Pirates of the Caribbean: On Stranger Tides

(No longer in theaters)
  • Rating: PG-13 — for intense sequences of action/adventure violence, some frightening images, sensuality and innuendo
  • Director: Rob Marshall   Cast: Johnny Depp, Penelope Cruz, Ian McShane, Kevin R. McNally, Astrid Berges-Frisbey
  • Running Time: 137 minutes
  • Reader Rating: Write a Review

Genre

Action/Adventure, Comedy

Producer

Jerry Bruckheimer

Distributor

Walt Disney Pictures

Release Date

May 20, 2011

Release Notes

Nationwide

Official Website

Review

The fourth Disney–Jerry Bruckheimer–Johnny Depp Pirates picture, ­Pirates of the Caribbean: On Stranger Tides, is not merely bad. It buries the memory of the days when movies seemed fresh and innocent, when you could be swept along by a story without terms like “franchise” and “tent-pole” and box-office grosses and the Tomato-meter and the likelihood of sequels and spinoffs crowding the characters out of your head. I’ve never seen a film in which what was actually onscreen seemed so irrelevant.
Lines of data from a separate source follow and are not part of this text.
Computed values

| Crystal | System | Theory | Remark | Result |
|---|---|---|---|---|
| O-decorated asymmetric Σ75 (3 4̄ 0)/(2 1̄1 10) grain boundary (52.2°) in bcc Mo | putative ground state, 1.34 solutes/nm² | PBEsol + Landauer transport | the same calculation in r2SCAN missed its lab check on pure metals' clean boundaries | specific resistance added to the clean boundary's 0.050 fΩ m²; specific resistance 0.957 fΩ m²; mean electron reflection probability (incident from the (3 -4 0) grain) 54.1 %; mean electron reflection probability (incident from the (2 -11 10) grain) 53.4 %; Landauer conductance per area 0.5621 ×10¹⁵ S/m² |
| Ni substituting for Al at the Σ3 (112)[1-10] symmetric tilt grain boundary in CsCl-type RuAl | 4.59 solute atoms per nm² | LAK + Landauer transport | the same calculation in r2SCAN missed its lab check on pure metals' clean boundaries; a lower, rearranged form isn't counted; the solute changed the boundary's structure; may not be converged | specific resistance added to the clean boundary's 0.742 fΩ m²; specific resistance 1.44 fΩ m²; mean electron reflection probability 66.3 %; Landauer conductance per area 0.4605 ×10¹⁵ S/m² |
| Ni at the Σ5 (210)[001] symmetric tilt grain boundary of Cu (fcc) | sitting substitutionally on Cu positions, solute excess counted as 3.5 solute atoms per nm² | r²SCAN + Landauer transport | this method missed its lab check on pure metals' clean boundaries; the solute hardly binds there; the solute's site lies off the boundary plane | specific resistance added to the clean boundary's 0.050 fΩ m²; specific resistance 0.192 fΩ m²; mean electron reflection probability 18.2 %; Landauer conductance per area 0.9463 ×10¹⁵ S/m² |
| Cl at the Σ3(112)[11̄0] symmetric tilt GB in fcc Rh | sitting substitutionally on Rh positions, solute excess counted as 2.83 solute atoms per nm² | r²SCAN + Landauer transport | this method missed its lab check on pure metals' clean boundaries; may not be converged | specific resistance added to the clean boundary's 0.125 fΩ m²; specific resistance 0.493 fΩ m²; mean electron reflection probability 53.2 %; Landauer conductance per area 1.081 ×10¹⁵ S/m² |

DFT results

Formula, Space group, Method, Result
TiCa₅N₄F₂, #38, r2SCAN meta-GGA, avg. Bader charge (Ca) 1.46 e; avg. Bader charge (Ti) 1.97 e; avg. Bader charge (N) -1.88 e; avg. Bader charge (F) -0.89 e
FrAs₂, #12, r2SCAN+rVV10 shifted to the HSE06 gap, "zero-frequency electronic refractive index 2.78; high-frequency dielectric constant ε∞ 7.70; index of refraction at 589 nm 3.32; long-wavelength birefringence 0.570; refractive-index anisotropy at 589 nm 0.831; E_onset (direct absorption, α = 1/μm) 1.50 eV"
V₂As, #64, r2SCAN meta-GGA, DOS at the Fermi level 0.46 per eV per atom
Ni2InGeO6, P1, r2SCAN+U shifted to the HSE06 gap, "calculated absorption onset energy minus bandgap 0.06 eV; E_onset (direct absorption, α = 10/μm) 2.16 eV; direct absorption coefficient at 589 nm 0.00 per μm; ideal PCE at 0.5 μm absorber thickness (direct transitions only) 19.6 %"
DFT results

BeZn3Se4 [Pm], +2.4% biaxial strain in the (010) plane by DFT-PBEsol => static dielectric constant ε0 10
BaCaBO3F [P-6] by r2SCAN+D3(BJ)-ATM => static dielectric constant ε0 12
Be2Mg2STe3 [P-4m2] by DFT-r2SCAN => static dielectric constant ε0 12
Ba2LaTaO6 [C2/m] by DFT-r2SCAN => static dielectric constant ε0 38; vs experiment: Ba(La0.5Ta0.5)O3 (alloy): static permittivity = 27.1 (ceramic, at 8.7 GHz)
FrYS2 [P6_3/mmc] by DFT-r2SCAN => static dielectric constant ε0 12
NiAs-type MgTe [P6_3/mmc], +1% biaxial strain in the (0001) plane by r2SCAN+D3(BJ)-ATM => static dielectric constant ε0 18; vs experiment: unstrained MgTe (β, wurtzite, P63mc): static permittivity = 6.1
Ba2CN2Br2 [C2/m], -1.5% biaxial strain in the (001) plane, other dimensions held by r2SCAN+D4 => static dielectric constant ε0 7
CsRbAgSb [Ama2] by DFT-r2SCAN => static dielectric constant ε0 11
MgSe [P42/mnm] by GAM => static dielectric constant ε0 7
NaBaHgAs [F-43m] by DFT-PBEsol (remark: doubtful) => static dielectric constant ε0 46
SiGeO4 [P1], +0.5% biaxial strain in the (100) plane by DFT-r2SCAN => static dielectric constant ε0 5
CsRbLi2Zn2O4 [C222], +2% uniaxial strain along [001], other dimensions held by DFT-r2SCAN => static dielectric constant ε0 14
NaGeCl3 [R3c] by GAM (remark: doubtful) => static dielectric constant ε0 6
Zr3GeO8 [I-42m], +2% biaxial strain in the (110) plane by DFT-r2SCAN => static dielectric constant ε0 24
In2AlBP4 [I-42m] by DFT-PBEsol (remark: doubtful) => static dielectric constant ε0 14
Al2SnSe [I-42d], +2% biaxial strain in the (110) plane by DFT-r2SCAN (remark: doubtful) => static dielectric constant ε0 15
rock salt TlI by SOGGA => static dielectric constant ε0 17; vs experiment: TlI (orthorhombic, Cmcm): static permittivity = 20.7 (293 K, at 10 kHz)
CsRbTlInO4 [P2/m] by DFT-PBEsol => static dielectric constant ε0 14
KLiO [F-43m] by DFT-PBEsol => static dielectric constant ε0 17
BaSWO6 [P3] by DFT-PBEsol => static dielectric constant ε0 14
Li4TiSnO6 [C2/m] by r2SCAN+D3(BJ)-ATM => static dielectric constant ε0 18
In2Ge2O7 [C2/m], on the lattice of Y2Ge2O7 by DFT-r2SCAN => static dielectric constant ε0 13
Cs2AgSb [Cmcm] by DFT-PBEsol (remark: doubtful) => static dielectric constant ε0 12
Mg2KGaS4 [I-42m] by DFT-PBEsol => static dielectric constant ε0 8
RbCa2Cl5 [Immm], at 6 GPa by r2SCAN+D3(BJ) => static dielectric constant ε0 6
Li7O2Cl3 [I4/mmm] by DFT-PBEsol => static dielectric constant ε0 16
RbNaMgO2 [C2/c], +3% biaxial strain in the (001) plane, other dimensions held by DFT-r2SCAN => static dielectric constant ε0 12
Ba3SiO5 [I4/mcm] by DFT-r2SCAN => static dielectric constant ε0 23
InAl4P5 [I-4m2] by r2SCAN+D3(BJ) => static dielectric constant ε0 10
tetragonal CaWO4, +1.5% biaxial strain in the (001) plane, other dimensions held by DFT-PBEsol => static dielectric constant ε0 12; vs experiment: unstrained CaWO4 (I41/a): static permittivity = 10 (ceramic, microwave frequency, sintered 1150 C)
AgAlSiS4 [I-4], +1% biaxial strain in the (001) plane by N12 => static dielectric constant ε0 7
Zn2InGa3O8 [R-3m] by DFT-r2SCAN => static dielectric constant ε0 11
DFT results

[r²SCAN] LaGaZrO5 [C2/c, monoclinic]: hole effective mass at 6° from the normal to the bc plane = 1.4 mₑ, hole eff. mass (6° from c) = 2.9 mₑ, effective hole mass parallel to b = 9.6 mₑ
[r²SCAN+rVV10] KCeAuS3 [Cmcm, orthorhombic]: m_h* along a = 0.79 mₑ, hole effective mass along the c axis = 2.6 mₑ
[r²SCAN] RbNp(PO4)2 [C2/m]: effective hole mass parallel to b = 4.5 mₑ, m_h* along a = 18 mₑ
[r²SCAN] Ba2ThP2N6 [R-3m]: ab-plane hole mass = 0.68 mₑ, hole effective mass along the c axis = 3.1 mₑ
[r²SCAN] T′-La2CuO4 [I4/mmm, tetragonal]: ab-plane hole mass = 0.35 mₑ
[r²SCAN] Rb3B6O10Cl [R3m, rhombohedral]: ab-plane hole mass = 8.6 mₑ, hole effective mass along the c axis = 20 mₑ
[r²SCAN+rVV10] Ra2Te3 [P-1, triclinic]: hole effective mass at 24° from the normal to the bc plane = 0.60 mₑ, hole effective mass at 6° from the b axis = 0.69 mₑ, effective hole mass along a direction tilted 18° from the normal to the a–b plane = 0.94 mₑ
[r²SCAN+U+rVV10] Tl2MoBr6 [I4/m, tetragonal]: ab-plane hole mass = 1.3 mₑ, hole effective mass along the c axis = 2.3 mₑ
[r²SCAN+rVV10] Ag4TiTe4 [I-42m]: ab-plane hole mass = 0.78 mₑ, hole effective mass along the c axis = 4.7 mₑ
[r²SCAN] Na2BrCl [R-3m, rhombohedral]: ab-plane hole mass = 1.7 mₑ
[r²SCAN+rVV10] K3Ca2UTe6 [C2/m, monoclinic]: hole effective mass at 2 degrees from the crystallographic a direction = 1.8 mₑ, effective hole mass parallel to b = 6.9 mₑ, effective hole mass along a direction tilted 2° from the normal to the a–b plane = 12 mₑ
[r²SCAN+U+rVV10] Co2(CO3)Cl2 [P2_1/m, monoclinic]: effective hole mass parallel to b = 6.1 mₑ, m_h* along a = 8.4 mₑ
[r²SCAN] CaBePH [P3m1, trigonal]: ab-plane hole mass = 0.44 mₑ, hole effective mass along the c axis = 0.55 mₑ
[r²SCAN] NaP4N7 [C2/c, monoclinic]: hole effective mass along the c axis = 0.77 mₑ, hole effective mass perpendicular to the bc plane = 14 mₑ, effective hole mass parallel to b = 18 mₑ
[r²SCAN] SrPO3F [P2_1/c, monoclinic]: hole effective mass at 25 degrees from the crystallographic a direction = 7.3 mₑ, effective hole mass parallel to b = 7.4 mₑ, effective hole mass along a direction tilted 25° from the normal to the a–b plane = 19 mₑ
[r²SCAN+rVV10] U2S3I2 [C2/m, monoclinic]: effective hole mass parallel to b = 0.65 mₑ, m_h* at 15° from [101] = 5.3 mₑ, m_h* at 4° from [10−1] = 12 mₑ
[r²SCAN+U] FeInO3 [R-3, rhombohedral]: ab-plane hole mass = 3.1 mₑ
[r²SCAN+U+rVV10] krautite MnHAsO4·H2O: m_h* along a = 0.98 mₑ
[r²SCAN+U] Cr3Ti3Nb2O16 [P1, triclinic]: hole effective mass at 19° from the normal to the bc plane = 3.7 mₑ, m_h* at 4° from [011] = 8.2 mₑ, m_h* at 12° from [1−11] = 12 mₑ
[r²SCAN] Ca3CrN4 [Pbca, orthorhombic]: effective hole mass parallel to b = 4.0 mₑ, hole effective mass along the c axis = 5.1 mₑ, m_h* along a = 9.1 mₑ
[r²SCAN] KY(SeO3)2 [Pnma, orthorhombic]: m_h* along a = 1.4 mₑ, hole effective mass along the c axis = 2.9 mₑ, effective hole mass parallel to b = 8.0 mₑ
[r²SCAN] AgScSe2 [P2_12_12_1, orthorhombic]: effective hole mass parallel to b = 0.41 mₑ, hole effective mass along the c axis = 0.69 mₑ, m_h* along a = 1.2 mₑ
[r²SCAN] InCrO4Cl [C2/m, monoclinic]: effective hole mass parallel to b = 1.7 mₑ, hole effective mass at 2 degrees from the crystallographic a direction = 4.5 mₑ, effective hole mass along a direction tilted 2° from the normal to the a–b plane = 17 mₑ
[r²SCAN+rVV10] K3La2AcS6 [C2/m]: effective hole mass parallel to b = 2.0 mₑ, m_h* along a = 2.2 mₑ, out-of-plane hole effective mass (⊥ ab) = 4.6 mₑ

The film—which jettisons Keira Knightley and the guy who was so bland I can’t even remember his name … Oliver … Orson … Orlando Bloom!—revolves around a lot of people trying to find the Fountain of Youth. But you don’t know where in this scavenger hunt the various antagonists are in relation to one another, geographically, so there’s no suspense, and nothing seems to come of the myriad sword fights. Yes, it’s more streamlined than the third Pirates picture, which seemed to go on for days, but the new director, Rob Marshall, doesn’t have his predecessor Gore Verbinski’s dash. Every swashbuckling set piece is several beats too long, so that you’re always ahead of the action, impatient for the punch line.

Depp has milked Captain Jack Sparrow dry. He totters into the frame and does his tipsy effeminate shtick, then stands aside for his stunt double. (In one scene, he ­duels with a Sparrow impersonator, but since it’s two doubles you can’t tell which is supposed to be which.) With all Depp’s much-vaunted integrity, isn’t he ashamed? At the very least, isn’t he bored out of his skull? Penélope Cruz shows up for the paycheck as another of Sparrow’s jilted lovers, and she must have gone crazy trying to make sense of the part, since her motives change from scene to scene. Every­one keeps double-crossing everyone else, which results in a pirate movie with no emotional—or even melodramatic—clarity. At least Ian McShane as Blackbeard is an unambiguous psychopath. McShane can always be counted on to bring a whiff of brimstone.

On Stranger Tides does have one entertaining addition: a bevy of mermaids who look like friendly, emaciated supermodels and then sprout fangs and rip people apart like the shark in Jaws. (A nice touch: One horny pirate thinks dis­embowelment is a fair trade for a fondle.) But even the mermaid scenes go on too long. The Pirates movies are meant to be big-­budget wallows, but wasn’t there some Disney executive with attention-deficit disorder around to say, “Guys, pick up the pace!”? Where are the philistines when you need them?